This summer we will be focusing on three amazing young leaders and
what they have done to make this a better world. We are excited to start
this series with one of our STAR leaders, who is Gradieh
Wreh. She wears many hats with Uniting Distant Stars by serving as a
founding board member, donor and volunteer along with bringing the
millennial perspective to our organization. She was an instrumental
member of our project team for
the 2013 Youth Leadership Workshop in Liberia both as a planner and
presenter, which she shared her expertise as an entrepreneur.
Gradieh–whose name means surprise–is a very focused and self-determined young women who has built her
successful cosmetology business–Hair by Gradieh–from the ground up.
She has unleashed her passion to promote healthy natural hair through
her work as a stylist and teacher. She offers several types of styles along with her own design of “U Part” wigs. Her most recent endeavor was
launching her own product line for hair and skin using natural
ingredients that are abundant in her native home of Liberia. She
named her product line–Bindu’s Organics–after her Mom, who has been a huge help with this venture.
Gradieh with her Mom Bindu selling Bindu’s Organics and U Part wigs at a show. Photo courtesy of Gradieh Wreh.
I met Gradieh shortly before she married her
husband Elijah in August
2010. Elijah and I connected two months earlier about our shared
passion in helping the young Liberian people access resources to
improve their quality of education. It has been an honor to be immersed
in the lives of this enterprising young couple that forged a lasting
relationship that is both personal and professional.
Gradieh with Elijah. Photos courtesy of Gradieh Wreh.

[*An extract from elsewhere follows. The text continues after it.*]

vacancy.", "notes_with_values_in_HSE06_unless_they_name_another_method": ["In this host HSE06 traps a hole with no defect, about 0.11 eV from its band's edge. So a defect binds one only by as much as its level is deeper than that.", "Some of these results are doubtful; see the notes after them."], "band_gap_eV": {"HSE06": 5.72, "DD-r²SCAN": 6.58, "HISS": 6.58, "r²SCAN": 4.59}, "level_above_valence_band_eV": {"HSE06": 0.54, "DD-r²SCAN": 1.01, "HISS": 1.01, "r²SCAN": -0.03}, "distance_between_the_minima_u½Å": {"HSE06": 2.84, "DD-r²SCAN": 2.98, "HISS": 3.1, "r²SCAN": 2.26}, "longest_move_of_an_atom_Å": {"HSE06": 0.16, "DD-r²SCAN": 0.16, "HISS": 0.15, "r²SCAN": 0.13}, "part_of_each_relaxation_energy_from_ions_beyond_the_cell_eV": 0.28, "states": [{"charge": 1, "net_spin_μB": 4, "structure_in_HSE06": "One Mn lies 0.30 Å from a 7-fold site of Hf, with 6 O at 1.83 to 2.06 Å.", "relaxation_is_a_rough_one_from_an_extended_curve_in": "HSE06, DD-r²SCAN and r²SCAN", "relaxation_energy_eV": {"HSE06": 0.97, "DD-r²SCAN": 1.12, "HISS": 1.23, "r²SCAN": 0.73}, "phonon_energy_meV": {"HSE06": 28, "DD-r²SCAN": 29, "HISS": 29, "r²SCAN": 24}, "Huang_Rhys_factor": {"HSE06": 28.0, "DD-r²SCAN": 33.0, "HISS": 36.0, "r²SCAN": 22.0}}, {"charge": 0, "net_spin_μB": 3, "structure_in_HSE06": "One Mn lies 0.30 Å from a 7-fold site of Hf, with 6 O at 1.83 to 2.16 Å.", "relaxation_energy_eV": {"HSE06": 1.19, "DD-r²SCAN": 1.28, "HISS": 1.37, "r²SCAN": 0.89}, "phonon_energy_meV": {"HSE06": 31, "DD-r²SCAN": 31, "HISS": 32, "r²SCAN": 32}, "Huang_Rhys_factor": {"HSE06": 32.0, "DD-r²SCAN": 35.0, "HISS": 38.0, "r²SCAN": 22.0}}], "electron_capture": {"reaction": "Mn_Hf(+1) + e⁻ → Mn_Hf(0)", "centre": "attractive",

During that same year in 2010, I became a client of Gradieh’s and really
appreciate the personalized service she delivers. Most importantly as I
have sat in her chair the last four years, I have been able to witness
how she has realized her dreams one bold initiative at a time. She has
grown her thriving business by taking some risks and mixing her talents
as an artist and scientist. One moment she is sculpting an UpDo that is
more of a work of art than a simple hairstyle. The next moment she is
sharing her next chemistry experiment on Facebook that she is conjuring up in her
brother’s kitchen for her ever growing product line.
On the left is one of Gradieh’s UpDo’s and on the right is a new batch of body butter being whipped up. Photos courtesy of Gradieh Wreh.
It is her strong faith in God as a Christian that has guided her in
taking this “ordinary career and making it extraordinary”–something
coined by my own Mom in describing her entrepreneurship. It is exciting
to watch her excel in her passion-aligned-profession along with being
one of the first to try out her products.
Bindu’s Organics Body Butter. Photo courtesy of Gradieh Wreh.
Gradieh follows in the footsteps of many in her
generation that have
created businesses that value both profit and people which is often
referred as a social enterprise. In providing a social benefit, she
started offering free workshops this year to
both her clients and general public about understanding the science of
hair and how to protect it from the harsh elements. In attending two of
her workshops, I can say she is a subject matter expert on hair from the
While building her brand in Minnesota, she is also introducing it in the
New Jersey and New York markets. She and Elijah moved out east in 2013
when he landed a job in his field of regulatory science. While
establishing herself at a salon in Newark, New Jersey, she returns to Minnesota
about every six weeks to serve her long-term clients. As one of them,
I’m grateful for her making this possible.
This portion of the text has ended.